Let’s talk about that weird penis scene in The Night Of’s some more. As Esquire’s Matt Miller smartly phrases it, “we can’t help looking at the flaccid penis, which is really at the center of this conversation, just as impotency and masculinity are at the center of Episode Five of The Night Of.” Sure, by virtue of being a penis, the scene is laughably tense, but in this show about misguided accusations, Naz’s transformation from sweet lamb to cold criminal, and a potentially broken legal system, the image of a dead man of color’s flaccid penis seems simultaneously shocking and fitting. It jarringly brings the conversation away from Helen’s argument and back to Naz’s journey. This penis has real narrative and emotional weight, and it’s not the only one.

Take the full-frontal scene in Showtime’s The Affair. Maura Tierney’s character finally decides to flip the tables on her adulterous husband and sleeps with a family friend. Though this sexual encounter and the full frontal moment are played off for laughs, according to an interview co-creator Sarah Treem did with Buzzfeed, this scene had weight. “That moment of male nudity in the premiere is very much about Helen looking at a new penis and it depressing her because it’s not her husband’s,” Treem said. Focusing on female-driven sexuality is revolutionary all on its own, but that doesn’t change the fact that this peen was narratively important. Outlander’s full-frontal scene is given the same narrative significance though it’s morally murkier. Tobias Menzies’ character is supposed to be sexually assaulting another character. The entire drama on the scene rests on his penis — can he get it up?

Then there’s 50 Cent’s peen scene on Power, which either resulted in a behind-the-scenes feud or a publicity stunt depending on how jaded you are. In the episode, 50 Cent’s character, still recovering from an assortment of horrible burns, starts to pleasure himself. It’s a moment of reclaimed sexuality that may or may not have shown the rapper-turned-actor’s real penis. But more than that, it’s narratively important for this character. Likewise, Vinyl also had several instances of male nudity, which were often used to underscore these men’s power in their testosterone-dominated world. These are all super important penises, and I’m getting super tired of how this one sex organ has become a shorthand for important drama when the same is rarely true for women.

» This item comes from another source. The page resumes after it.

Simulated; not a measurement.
{"what": "the S 2p, Si 2p and O 1s XPS lines at a defect", "defect": "a dangling bond on N, backed by two Si", "passivant": "S in place of the N", "place": "2.0 Å into the amorphous SiO₂ from interface 2, Si(001) under nitrided SiO₂", "stack": "nitrided SiO₂ on Si(001)", "series": ["XPS lines: one dangling bond's passivants (at H146, a dangling bond on N, backed by two Si) in a stack of nitrided SiO₂ on Si(001), by the passivant"], "model": "The clean cell has 262 atoms and is 12.2 × 12.2 Å in the plane. It repeats 18 Å of Si and 12 Å of amorphous SiO₂, with no vacuum. In the plane the Si has r²SCAN's lattice constant (a = 5.444 Å). The film is one small, fully bonded network of about 2.3 g/cm³, which stands in for the glass. It has six N atoms near interface 1 and three near interface 2, but its band edges and permittivity are taken as the pure oxide's. The channel's atoms with one, two and three bonds to O or N number 4, 4 and 2 at interface 1, and 4, 6 and 1 at interface 2. The cell is one of 48 networks that were annealed by switching bonds under a model of springs, with five H atoms on chosen sorts of site. The learned potential PET-MAD relaxed the lowest, and r²SCAN chose among eight for a low energy, a clean gap, a small field in the channel and a usual density. The cell was aged until 47 anneals and pushes with PET-MAD proposed nothing that r²SCAN put 0.01 eV lower. r²SCAN then relaxed its atoms and its period. A real interface has many local structures, and this is only one.", "method": "XPS binding energies by ΔSCF in VASP 6.6.1, with plane waves to 420 eV and PAW potentials, in the screened hybrid HSE06, the meta-GGA r²SCAN and the GGA PBEsol, each self-consistent. A binding energy is the total energy with one core electron taken from one atom, less the ground state's, with the atoms held. The valence electrons relax about the hole. The hole is spherical and has no spin, and the other core electrons are frozen, so there are no multiplets, spin–orbit splittings, satellites or widths. The structures were relaxed beforehand in our DFT code's HSE06. The runs have the one k-point (¼, ¼, ¼). The electron leaves the cell, and the hole's periodic images are removed by this study's own solution of Komsa and Pasquarello's model, with the layers' calculated optical permittivities. That leaves a lone hole at its nearest interface, with the thick layer on each side going on for ever, and with any layer of under 8.5 Å between them as it is. No layer has free carriers. The defect has the lowest form that a search found near its site, from starts that were built by rule or proposed by learned potentials. It's named as it was built, and its bonds show what it became. Only a few of the added and near atoms have a hole. Most near ones were picked for a bond to an added atom or for the largest change of their potential in our DFT code, so they aren't typical. Each charge has the spin that a search for lower electronic states found in our DFT code, and keeps it with the hole. Of the charges that stayed at the defect, those given are up to three that HSE06 has lowest as the Fermi level crosses the gap of Si, with the one at its top, and the neutral one of a bare O vacancy. None past ±4 was tried. The defect's own images are removed by that model too, with static permittivities, and its cell is lined up with the clean stack at the far atoms. The PAW files are H, N, O, S_GW and Si_GW. VASP's warning from BRMIX comes once, as a charged cell's run starts from neutral atoms' densities, and is harmless there. Where mixing didn't settle, a run went on by direct minimisation, and any error from FEXCP is that first try's.", "known_errors": "Against measurements, this study's HSE06 values (r²SCAN's at metals) were off on average by 0.33 eV (27.8%) in 50 shifts of atoms at interfaces or defects (with the right sign in 46 of the 46 of 0.3 eV or more), 0.35 eV (12.6%) in 17 shifts between layers (with the right sign in 17 of the 17 of 0.3 eV or more) and 0.40 eV (40% of a typical shift of 1 eV) in 35 lines counted from another element's or from a metal's Fermi level. Our marks are 25% with nine right signs in ten for each of the first two groups, and 0.5 eV for the third. By those, the first misses. Without GeO₂'s values, whose miss led us to change Ge's PAW file, the first group was 0.30 eV (25.6%) off, and the first misses. 60 more measured values have no calculated one, and some of those are still to come. A measured peak's assignment to a bonding is itself often inferred, and some were measured on another shell, as Ga's and Ge's 3d. Of the shifts in the first two groups, Si's 34 were 0.18 eV (9.1%) off; O's 14 were 0.56 eV (32.8%) off. As a test of the frozen core, HSE06's shifts between gas molecules were set against all-electron ΔSCF in PySCF: S 2p was, on average over 2 shifts, 0.52 eV (7%) too large; Si 2p was, on average over 5 shifts, 0.26 eV (12%) too large; O 1s was, on average over 15 shifts, 0.02 eV (1%) off. In r²SCAN, a cell of twice the area moved six shifts in three clean stacks by up to 0.04 eV (4% of a shift of 1 eV), and a 4 × 4 mesh of k-points by up to 0.01. A shift between two layers includes this model's interface dipole. Its error can only be judged from the band offsets, which have the functional's own error too. Over this study's defects the size checks average 0.02, 0.03 and 0.07 eV at charges 0, ±1 and ±2 (about 9, 3 and 6% of the initial-state changes), though far-reaching forms have none. At ±3 and ±4, where few have one, the correction for the defect's images averages 0.4 eV (25%). Where r²SCAN's hole drew electrons, HSE06's line was 0.08 eV off in one test (about 5% of such a change).", "conventions": "A shift is positive where the binding energy is higher, and counts from a layer's mean line in the clean stack: Si 2p from that of the Si and O 1s from that of the amorphous SiO₂. A mean line is that of the layer's regular inner atoms, with their mean initial state and the mean screening of up to three of them. A shift's initial-state part is that of the core's Kohn–Sham level in the ground state, and its final-state part is the rest, which comes from how the hole is screened. Each binding energy is calculated as a difference from the same line in a gas, and put on an absolute scale by the measured S 2p₃/₂ at 170.2 eV in H₂S (as given in Jolly, Lawrence Berkeley Laboratory report LBL-2565, 1974), Si 2p at 107.3 eV in SiH₄ (as given in Ozaki, arXiv:1607.05544, 2016) and O 1s at 539.9 eV in H₂O (as given in Huang, J. Chem. Theory Comput., 20, 7990, 2024). A shift uses no measured value. The valence edge of Si is its bulk's, at the layer's middle in the clean stack, in each functional's own bands, and a crystal's includes spin–orbit coupling. Its distance from this cell's last filled level is our DFT code's, with r²SCAN's for PBEsol. A measurement from the Fermi level is higher by that level's height over the edge. An IAO charge is an atom's charge in our DFT code's intrinsic atomic orbitals, in HSE06, without the hole. Atoms keep their numbers in the clean stack. A depth counts from the plane that divides two layers, which an interface's own atoms can lie on either side of. Both interfaces are Si(001) under nitrided SiO₂. Added atoms follow the last. A change is an atom's binding energy with the defect, less its own in the clean stack. Places in Å count from the defect's centre, with z across the layers.", "mean_lines_of_the_clean_stack": [{"line": "Si 2p", "layer": "Si", "inner_atoms": 90, "of_which_a_hole_counts_in_the_mean": 1, "shift_eV": "the zero", "Si 2p binding energy from the valence edge of Si, eV": {"HSE06": 99.14, "r²SCAN": 99.28, "PBEsol": 99.6}, "standard_deviation_of_their_initial_state_shifts_in_PBEsol_eV": 0.07, "slope_of_the_layer's_initial_state_shifts_along_z_in_PBEsol_eV_per_nm": 0.01, "part of the line that is screening by the other layers, in the continuum model, eV": 0.02}, {"line": "Si 2p", "layer": "amorphous SiO₂", "inner_atoms": 15, "of_which_a_hole_counts_in_the_mean": 3, "shift_eV": {"HSE06": 4.03, "r²SCAN": 4.15, "PBEsol": 3.76}, "Si 2p binding energy from the valence edge of Si, eV": {"HSE06": 103.17, "r²SCAN": 103.43, "PBEsol": 103.36}, "standard_deviation_of_their_initial_state_shifts_in_PBEsol_eV": 0.15, "slope_of_the_layer's_initial_state_shifts_along_z_in_PBEsol_eV_per_nm": -0.05, "part of the line that is screening by the other layers, in the continuum model, eV": -0.24}, {"line": "O 1s", "layer": "amorphous SiO₂", "inner_atoms": 36, "of_which_a_hole_counts_in_the_mean": 3, "shift_eV": "the zero", "O 1s binding energy from the valence edge of Si, eV": {"HSE06": 532.2, "r²SCAN": 532.53, "PBEsol": 532.69}, "standard_deviation_of_their_initial_state_shifts_in_PBEsol_eV": 0.14, "slope_of_the_layer's_initial_state_shifts_along_z_in_PBEsol_eV_per_nm": -0.05, "part of the line that is screening by the other layers, in the continuum model, eV": -0.22}], "the_same_atoms_in_the_clean_stack": [{"atom": "Si170", "place": "1.6 Å into the amorphous SiO₂ from interface 2", "bonds_angstrom": {"O193": 1.617, "O259": 1.619, "O237": 1.632, "N145": 1.707}, "iao_charge": 1.75, "Si 2p shift, eV": {"HSE06": 3.35, "r²SCAN": 3.46, "PBEsol": 3.09}, "parts_of_PBEsol's_shift_eV": {"initial_state": 1.26, "final_state": 1.83}}, {"atom": "Si167", "place": "2.2 Å into the amorphous SiO₂ from interface 2", "bonds_angstrom": {"O257": 1.605, "O261": 1.627, "O224": 1.634, "N145": 1.703}, "iao_charge": 1.76, "Si 2p shift, eV": {"HSE06": 3.41, "r²SCAN": 3.53, "PBEsol": 3.16}, "parts_of_PBEsol's_shift_eV": {"initial_state": 1.23, "final_state": 1.93}}, {"atom": "O237", "place": "0.9 Å into the amorphous SiO₂ from interface 2", "bonds_angstrom": {"Si170": 1.632, "Si8": 1.645}, "bond_angles_degrees": [149], "iao_charge": -0.9, "O 1s shift, eV": {"HSE06": -0.81, "r²SCAN": -0.81, "PBEsol": -0.81}, "parts_of_PBEsol's_shift_eV": {"initial_state": 0.06, "final_state": -0.87}}], "with_the_defect": [{"charge": "0", "net_spin_moment_mu_B": 0, "Fermi levels at which our DFT code's HSE06 has it lowest of the charges that stayed at the defect, in eV over the valence edge of Si where that layer comes nearest, in a gap of 1.13 eV": [0.0, 1.13], "place": "2.1 Å into the amorphous SiO₂ from interface 2", "new_bonds_angstrom": {"Si167–S263": 2.1, "Si170–S263": 2.1}, "atoms_with_a_hole": [{"atom": "S263", "which": "added", "place": "2.1 Å into the amorphous SiO₂ from interface 2", "bonds_angstrom": {"Si167": 2.099, "Si170": 2.099}, "bond_angles_degrees": [108], "iao_charge": -0.45, "S 2p₃/₂ binding energy from the valence edge of Si, eV": {"HSE06": 161.9, "r²SCAN": 162.15, "PBEsol": 162.36}}, {"atom": "Si170", "which": "bonded to the added S", "place": "1.7 Å into the amorphous SiO₂ from interface 2", "bonds_angstrom": {"O193": 1.612, "O259": 1.613, "O237": 1.625, "S263": 2.099}, "iao_charge": 1.58, "Si 2p shift, eV": {"HSE06": 3.44, "r²SCAN": 3.53, "PBEsol": 3.15}, "parts_of_PBEsol's_shift_eV": {"initial_state": 1.57, "final_state": 1.58}, "change_eV": {"HSE06": 0.09, "r²SCAN": 0.07, "PBEsol": 0.06}, "parts_of_PBEsol's_change_eV": {"initial_state": 0.3, "final_state": -0.24}}, {"atom": "Si167", "which": "bonded to the added S", "place": "2.2 Å into the amorphous SiO₂ from interface 2", "bonds_angstrom": {"O257": 1.598, "O261": 1.615, "O224": 1.627, "S263": 2.099}, "iao_charge": 1.61, "Si 2p shift, eV": {"HSE06": 3.49, "r²SCAN": 3.59, "PBEsol": 3.2}, "parts_of_PBEsol's_shift_eV": {"initial_state": 1.53, "final_state": 1.67}, "change_eV": {"HSE06": 0.08, "r²SCAN": 0.06, "PBEsol": 0.05}, "parts_of_PBEsol's_change_eV": {"initial_state": 0.3, "final_state": -0.25}}, {"atom": "O237", "which": "3.1 Å from the defect's centre", "place": "0.9 Å into the amorphous SiO₂ from interface 2", "bonds_angstrom": {"Si170": 1.625, "Si8": 1.651}, "bond_angles_degrees": [153], "iao_charge": -0.9, "O 1s shift, eV": {"HSE06": -0.68, "r²SCAN": -0.68, "PBEsol": -0.7}, "parts_of_PBEsol's_shift_eV": {"initial_state": 0.25, "final_state": -0.95}, "change_eV": {"HSE06": 0.13, "r²SCAN": 0.13, "PBEsol": 0.11}, "parts_of_PBEsol's_change_eV": {"initial_state": 0.19, "final_state": -0.08}}], "near_atoms_angstrom": {"S263": [0.0, 0.0, 0.0], "Si167": [1.69, 1.24, -0.14], "Si170": [0.66, -1.95, 0.41], "O188": [-0.39, 1.54, 2.46], "O259": [0.63, -2.66, -1.04], "O261": [1.48, 2.11, -1.48], "O242": [-2.59, 0.39, 1.43], "O257": [3.02, 0.35, -0.18], "O224": [1.78, 2.21, 1.17], "O193": [-0.42, -2.74, 1.31], "O256": [-1.58, 0.85, -2.55], "O237": [2.08, -2.0, 1.2], "O231": [0.15, -1.08, -3.14], "O217": [-2.92, -1.56, -0.41], "Si4": [-1.82, 0.82, 2.79], "Si9": [1.17, 1.95, 2.67], "Si154": [-3.59, -0.29, 0.36]}, "PBEsol's initial-state changes of the near atoms' lines, with no hole, eV": {"Si167 2p": 0.3, "Si170 2p": 0.3, "O188 1s": -0.01, "O259 1s": 0.14, "O261 1s": 0.07, "O242 1s": -0.18, "O257 1s": 0.16, "O224 1s": 0.19, "O193 1s": 0.12, "O256 1s": -0.11, "O237 1s": 0.19, "O231 1s": 0.03, "O217 1s": -0.03, "Si4 2p": -0.06, "Si9 2p": 0.06, "Si154 2p": -0.06}}], "agreement_of_the_functionals_on_the_changes": {"margin": 0.1, "all methods": {"on_each_atom's_sign": {"agree": 1, "disagree": 0, "too_close_to_tell": 2}, "on_each_pair's_order": {"agree": 0, "disagree": 0, "too_close_to_tell": 3}}, "r²SCAN against HSE06": {"on_each_atom's_sign": {"agree": 1, "disagree": 0, "too_close_to_tell": 2}, "on_each_pair's_order": {"agree": 0, "disagree": 0, "too_close_to_tell": 3}, "mean_difference": -0.0133, "mean_absolute_difference_as_percent_of_the_mean_size": null, "mean_absolute_difference_in_changes_between_atoms_as_percent_of_their_mean_size": null}, "PBEsol against HSE06": {"on_each_atom's_sign": {"agree": 1, "disagree": 0, "too_close_to_tell": 2}, "on_each_pair's_order": {"agree": 0, "disagree": 0, "too_close_to_tell": 3}, "mean_difference": -0.0267, "mean_absolute_difference_as_percent_of_the_mean_size": null, "mean_absolute_difference_in_changes_between_atoms_as_percent_of_their_mean_size": null}}, "median minutes for one hole on 32 CPUs, with each functional starting from the last one's orbitals": {"PBEsol": 4.4, "r²SCAN": 5.5, "HSE06": 23.0}, "run_times": ["single points of the ground state in VASP, in PBEsol, then r²SCAN, then HSE06, 2 runs (261 to 262 atoms): 2,719 to 2,848 s each on 32 vCPUs (AMD EPYC).", "single points with a core hole in VASP, in PBEsol, then r²SCAN, then HSE06, 14 runs (261 to 262 atoms): 1,127 to 2,740 s each on 32 vCPUs (AMD EPYC, Intel Xeon)."]}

When men are naked on television, it means something. It’s an important moment that fans and critics alike rush to their keyboards to cover. But more likely than not, when a woman is naked on television, it’s just another Tuesday. There is a slight difference. Naked women on TV are typically only portrayed through exposed breasts, which are secondary sex organs, rather than showing both breasts and vaginas. But how many times have we seen a naked woman luxuriously laying in our protagonist’s bed for no other reason than to prove that our protagonist has sex? There is a narrative function to female nudity, but rather than driving the plot, it colors it.

There needs to be more nudity equality on television, but more than that, we need to be more conscious of how we use that nudity. Nudity, regardless of gender, is a powerful and vulnerable thing. Our female nudity deserves to have the same weight we’ve given male nudity, and likewise, seeing a penis shouldn’t be an automatic clue that this moment is important. There are exceptions to this rule. Netflix’s Orange is the New Black, which has already broken so much television ground for race, gender, and sexuality, is great about flippantly and powerfully using female nudity. Masters of Sex and GIRLS also do a fair balancing job. I’ll even throw a bone to Game of Thrones’ full-frontal cop-out scene last season. There’s far more female nudity than male in George R. R. Martin’s fantasy adaptation, and the series has a serious problem with female nudity and sexual violence, but seeing a penis on screen devoid of any narrative or sexual weight felt oddly normal. I’m all for more sexy television, but if our sexy TV could also be more fairly balanced, that would be nice.